Narrow, dense rings of comets are coming together to form planets on the outskirts of at least three distant solar systems, astronomers have found using data from a pair of NASA telescopes.
The researchers have estimated the mass of these rings by measuring the amount of light they reflect, finding that each of these developing planets is at least the size of a few Earths, according to Carey Lisse, a planetary scientist at the Johns Hopkins Applied Physics Laboratory in Laurel, Maryland.
Presenting his results today at the American Astronomical Society's Division for Planetary Sciences meeting in Utah, Lisse said scientists are especially intrigued by the red dust ring surrounding the system dubbed HR 4796A, which shows unusually tight form for an infant solar system.

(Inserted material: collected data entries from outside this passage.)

O 10.01 9.222 21.64
Hf 0.623 0.472 21.93
Hf 5.873 0.466 21.931
Hf 0.626 3.97 21.927
Hf 5.874 3.968 21.93
Hf 0.626 7.468 21.925
Hf 5.877 7.466 21.93
Hf 3.289 2.218 23.029
Hf 8.539 2.219 23.03
Hf 3.29 5.716 23.026
Hf 8.542 5.717 23.027
Hf 3.29 9.215 23.028
Hf 8.54 9.216 23.029
O 1.996 0.474 23.399
O 7.246 0.467 23.4
O 1.997 3.974 23.403
O 7.248 3.971 23.4
O 1.998 7.467 23.397
O 7.249 7.468 23.404
O 9.69 7.467 23.45
O 4.436 0.465 23.453
O 9.687 0.47 23.455
O 4.439 3.967 23.454
O 9.69 3.969 23.453
O 4.439 7.466 23.454

A slab (Dy2Hf24O108Sc6Si24), relaxed in r2SCAN:
164
Lattice="10.5 0 0 0 10.5 0 0 0 29" pbc="T T F"
O 6.463 9.793 5.324
O 0.962 0.732 5.378
O 8.982 10.395 5.385
O 3.79 0.089 5.606
O 9.45 2.54 5.626
O 8.366 7.775 5.562
O 7.145 3.904 5.705
O 9.337 5.275 5.935
Si 7.912 9.303 5.903
Si 9.97 1.032 5.985
O 4.889 5.607 6.008
O 4.597 8.189 6.052
Si 2.286 0.317 6.242
O 4.737 3.018 6.248
Si 5.062 9.721 6.162
Si 8.681 3.822 6.273
Si 5.747 4.28 6.44
Si 9.066 6.73 6.617
Si 4.341 6.861 6.913
O 0.046 7.358 6.947
O 1.889 9.407 6.953
O 2.49 1.681 7.115
O 2.732 6.909 7.258
Si 3.699 2.698 7.438
Si 1.471 7.931 7.511
O 7.829 9.237 7.537
O 9.979 0.842 7.601
O 5.452 10.163 7.701
O 8.748 3.639 7.893
O 8.011 6.479 7.877
O 3.157 4.156 7.978
O 6.177 4.528 7.991
O 5.326 6.929 8.223
O 0.675 4.201 8.617
Si 6.609 5.971 8.597
Si 6.807 9.943 8.591
O 4.516 2.015 8.657
Si 9.739 3.73 9.119
O 1.249 8.144 9.094
Si 10.297 0.765 9.18
O 7.376 0.745 9.324
Si 2.14 4.127 9.309
O 1.392 0.38 9.431
O 9.781 2.22 9.837
O 6.263 8.918 9.8
O 9.872 9.909 10.049
O 2.607 2.794 10.105
O 9.308 4.885 10.12
Si 0.993 9.4 10.087
Si 4.153 2.28 10.188
O 6.795 5.965 10.17
O 2.008 5.064 10.703
O 4.252 0.866 10.913
O 5.239 3.247 10.911
Dy 7.47 1.948 11.1
Si 5.831 8.255 11.203
O 4.779 6.976 11.395
O 1.716 8.943 11.432
Sc 5.831 5.063 11.644
Si 8.998 4.949 11.704
O 7.684 4.028 11.859
O 4.721 9.221 12.063
Si 1.531 4.476 12.195
O 7.103 8.353 12.176
O 10.372 4.275 12.337
Sc 3.06 7.872 12.302
Si 4.702 0.335 12.35
O 8.954 6.384 12.37
O 6.223 0.878 12.682
O 8.907 1.608 12.826
O 1.886 3.083 12.867
O 1.998 5.768 13.19
O 3.587 0.576 13.433
Hf 8.455 7.904 13.501
O 5.842 5.333 13.601
Sc 0.075 2.665 13.94
O 10.286 8.653 13.882
O 2.552 8.585 14.115
Hf 7.671 0.964 14.242
O 8.126 4.213 14.63
Si 6.954 5.341 14.751
Si 1.071 8.397 14.81
O 7.761 9.565 14.771
Si 1.705 5.547 14.854
O 7.54 6.872 14.897
O 0.799 4.227 15.097
Hf 2.981 0.199 15.236
O 1.269 1.558 15.371
O 0.973 6.878 15.376
O 6.454 1.829 15.547
O 9.129 1.864 15.477
O 3.783 2.013 15.668
O 3.037 5.176 15.694
O 1.196 9.545 15.959
O 4.805 10.038 15.966
O 6.377 4.85 16.238
Sc 2.318 3.205 16.274
Hf 7.807 3.268 16.435
Sc 10.406 0.509 16.658
Hf 7.178 8.966 16.682
Hf 5.133 1.487 17.091
Dy 4.583 5.759 17.238
O 8.507 0.007 17.346
O 5.74 7.692 17.254
O 8.502 7.744 17.354
O 9.21 4.088 17.478
O 3.13 7.421 17.595
O 3.314 0.418 17.662
O 3.989 3.582 17.701
Sc 4.341 9.027 17.806
O 6.803 2.279 18.053
O 1.309 3.141 18.149
O 6.091 10.251 18.212
O 0.532 0.52 18.47
O 0.515 8.061 18.88
Hf 7.817 0.659 19.121
Hf 9.187 7.561 19.134
Hf 10.065 3.963 19.157
Hf 2.233 0.412 19.329
Hf 2.789 3.907 19.306
O 1.214 5.335 19.338
Hf 2.175 7.164 19.311
O 3.763 5.687 19.639
O 9.058 2.206 19.743
O 3.239 9.119 19.688
O 9.07 5.639 19.779
O 8.619 9.339 19.809
O 3.352 2.046 19.852
O 2.279 0.42 21.436
O 7.532 0.426 21.422
O 2.279 3.909 21.443
O 7.532 3.921 21.422
O 2.281 7.408 21.436
O 7.534 7.419 21.42
O 4.802 0.422 21.62
O 10.056 0.422 21.632
O 4.804 3.92 21.625
O 10.057 3.92 21.635
O 4.805 7.418 21.616
O 10.06 7.422 21.627
Hf 3.684 2.17 21.922
Hf 8.941 2.172 21.914
Hf 3.687 5.668 21.921
Hf 8.942 5.672 21.91
Hf 3.689 9.168 21.913
Hf 8.944 9.171 21.911
Hf 1.024 0.418 23.023
Hf 6.272 0.422 23.005
Hf 1.022 3.917 23.027
Hf 6.276 3.922 23.007
Hf 1.024 7.417 23.021
Hf 6.275 7.421 23.002
O 2.315 2.162 23.4
O 5.124 2.171 23.441
O 7.563 2.175 23.379
O 2.314 5.666 23.395
O 5.124 5.675 23.441
O 7.564 5.675 23.374
O 10.371 5.672 23.447
O 2.316 9.163 23.384
O 5.124 9.171 23.435
O 7.563 9.172 23.372
O 10.373 9.169 23.448
O 10.372 2.169 23.451

A slab (Dy2Hf24O108Sc6Si24), relaxed in r2SCAN:
164
Lattice="10.5 0 0 0 10.5 0 0 0 29" pbc="T T F"
O 3.967 4.629 5.199
O 3.258 1.998 5.434
O 1.226 3.705 5.49
O 4.621 7.228 5.532
Si 2.859 3.557 5.794
O 6.643 5.344 5.862
Si 5.016 5.669 5.946
O 9.304 4.615 6.242
O 6.356 9.007 6.196
O 9.648 1.973 6.262
O 8.404 7.239 6.3
O 3.869 9.921 6.251
O 8.76 9.915 6.423
Si 10.417 3.417 6.473
Si 4.815 8.59 6.466
Si 8.084 5.656 6.627
Si 3.644 0.997 6.681
Si 7.81 8.662 6.828
Si 8.967 0.831 7.211
O 5.014 1.647 7.269
O 2.965 3.715 7.405
O 4.716 5.544 7.524
O 2.458 1.23 7.823
O 7.546 1.38 7.769
O 0.539 3.223 7.991
O 4.599 8.04 7.995
O 2.336 6.853 8.179
O 8.011 5.58 8.255
Si 6.07 1.26 8.416
Si 2.073 2.758 8.357
Si 3.93 6.607 8.421
O 9.85 0.458 8.505
O 7.625 8.585 8.461
O 5.637 10.237 8.785
O 10.43 6.488 8.979
O 0.984 8.976 9.071
Si 1.265 7.389 9.264
Si 9.012 5.859 9.476
Si 6.892 9.397 9.624
O 6.022 2.196 9.713
Si 10.027 9.919 9.741
O 2.461 3.102 9.871
O 4.256 6.215 9.941
O 8.352 9.918 10.235
O 9.223 4.456 10.256
O 8.261 6.841 10.542
O 1.966 7.149 10.727
O 6.064 8.657 10.791
Si 5.944 2.46 11.297
Si 3.345 6.461 11.26
O 0.051 10.098 11.272
Si 2.954 3.46 11.373
O 4.489 3.069 11.61
O 7.143 3.465 11.683
Si 8.668 3.999 11.711
O 2.872 5.015 11.811
Si 8.48 6.882 12.149
O 6.057 1.107 12.159
O 9.671 2.839 12.208
O 1.956 2.569 12.299
O 4.385 7.234 12.284
Si 5.717 8.195 12.292
O 9.806 7.771 12.372
Si 0.279 9.083 12.569
O 8.629 5.346 12.652
O 1.877 8.979 12.694
O 7.104 7.46 12.902
Si 0.543 2.925 13.09
O 5.428 9.421 13.297
Si 5.713 0.514 13.647
O 0.605 4.388 13.684
Dy 2.24 0.148 14.014
O 10.457 9.573 14.109
O 4.285 1.093 14.231
O 0.562 1.727 14.172
O 6.899 0.841 14.668
O 1.948 6.665 15.339
Sc 0.549 5.287 15.386
O 9.58 6.839 15.354
Sc 0.588 8.147 15.451
Dy 7.335 7.211 15.705
O 2.488 9.124 15.651
O 5.503 6.006 15.758
O 5.718 3.178 15.897
Sc 3.919 2.205 16.02
Sc 7.46 2.188 16.032
Sc 3.841 7.358 15.994
O 2.21 1.079 16.13
Sc 0.541 2.235 16.141
O 9.246 3.352 16.101
O 1.962 3.748 16.1
O 5.623 8.634 16.071
Hf 5.623 4.748 17.315
O 4.283 0.611 17.421
O 7.572 5.731 17.41
O 7.545 0.53 17.534
O 0.179 0.564 17.535
O 3.687 5.865 17.539
Hf 2.272 10.018 17.49
O 0.417 5.596 17.619
O 0.43 8.54 17.586
O 7.637 8.394 17.714
O 3.982 3.278 17.835
O 3.792 8.528 17.845
Hf 5.726 9.598 17.839
O 7.325 3.24 17.887
O 0.447 3.136 18.048
Hf 2.177 4.402 18.105
Hf 9.146 4.351 18.061
Hf 9.189 9.762 18.184
O 5.669 5.889 19.146
O 2.263 0.673 19.203
Hf 7.41 6.961 19.246
Hf 0.474 7.079 19.23
Hf 4.096 1.816 19.319
Hf 3.842 7.076 19.303
Hf 0.474 1.69 19.39
Hf 7.35 1.817 19.353
O 5.739 0.551 19.452
O 2.141 5.871 19.543
O 9.159 5.901 19.45
O 9.17 0.607 19.632
O 5.73 8.382 19.613
O 9.13 3.146 19.749
O 9.27 8.426 19.728
O 5.683 3.049 19.845
O 2.249 3.127 19.778
O 2.11 8.359 19.756
O 0.437 1.973 21.413
O 3.941 1.973 21.418
O 7.438 1.975 21.416
O 0.439 7.222 21.414
O 3.941 7.223 21.416
O 7.434 7.224 21.418
O 0.44 4.498 21.609
O 3.942 4.5 21.609
O 7.435 4.501 21.61
O 3.942 9.75 21.61
O 0.439 9.75 21.609
O 7.437 9.752 21.608
Hf 2.191 3.384 21.896
Hf 5.689 3.383 21.901
Hf 9.188 3.384 21.898
Hf 2.189 8.636 21.895
Hf 5.689 8.633 21.899
Hf 9.188 8.635 21.898
Hf 0.44 0.722 22.998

Lisse traces the extreme red color to the burnt-out, rocky organic remains of comets, a result of the system's ring being close enough to the star that they have all boiled off. The researchers don't see red ring dust in two of the other systems observed—called Fomalhaut and HD 32297—and instead see normal bluish comet dust containing ices, which indicates that these systems' rings are far enough away from their stars that their comets are cold and mostly stable.
"The narrow confines of these rings is still a great puzzle—you don't typically see this kind of tight order in such a young system," Lisse said. "Usually, material is moving every which way before an exoplanetary system gets cleaned out and settles down, so that planetary bodies rarely cross each other's path, like in our present-day solar system."
Through a process of elimination, Lisse and his co-authors have attributed the tight structure of these systems to multiple coalescing bodies "shepherding" material through the rings.
"Comets crashing down onto these growing planet surfaces would kick up huge clouds of fast-moving, ejected 'construction dust,' which would spread over the system in huge clouds," Lisse said. "The only apparent solution to these issues is that multiple mini-planets are coalescing in these rings, and these small bodies, with low kick-up velocities, are shepherding the rings into narrow structures—much in the same way many of the narrow rings of Saturn are focused and sharpened."
This is a paradigm shift for researchers, he added, because instead of finding a planet built from one big "construction site," they are observing planets rising from many small ones, which will eventually merge their work into the final product. Recent studies have yielded similar theories about the formation of the giant gas planets Uranus and Neptune, that each had multiple "subcores" that were eventually covered by thick atmospheres.
In Fomalhaut and HD 32297, researchers expect that millions of comets are contributing to form the cores of ice giant planets like Uranus and Neptune—although without the thick atmospheres, since the primordial gas disks that would form such atmospheres are gone. In HR 4796A, with its warmer dust ring, even the ices normally found in the rings' comets evaporated over the last million years or so, leaving behind core building blocks that are rich in leftover carbon and rocky materials.
"These systems appear to be building planets we don't see in our solar system—large, multi-Earth mass ones with variable amounts of ice, rock, and refractory organics," Lisse said. "This is very much like the predicted recipe for the super-Earths seen in abundance in the Kepler planet survey. ... Much still has to happen, though, before these rings could become planets the size of the gas giants. Why it's taking so long to make outer planets in these systems—after their primordial gas disks have been stripped away—is a big mystery."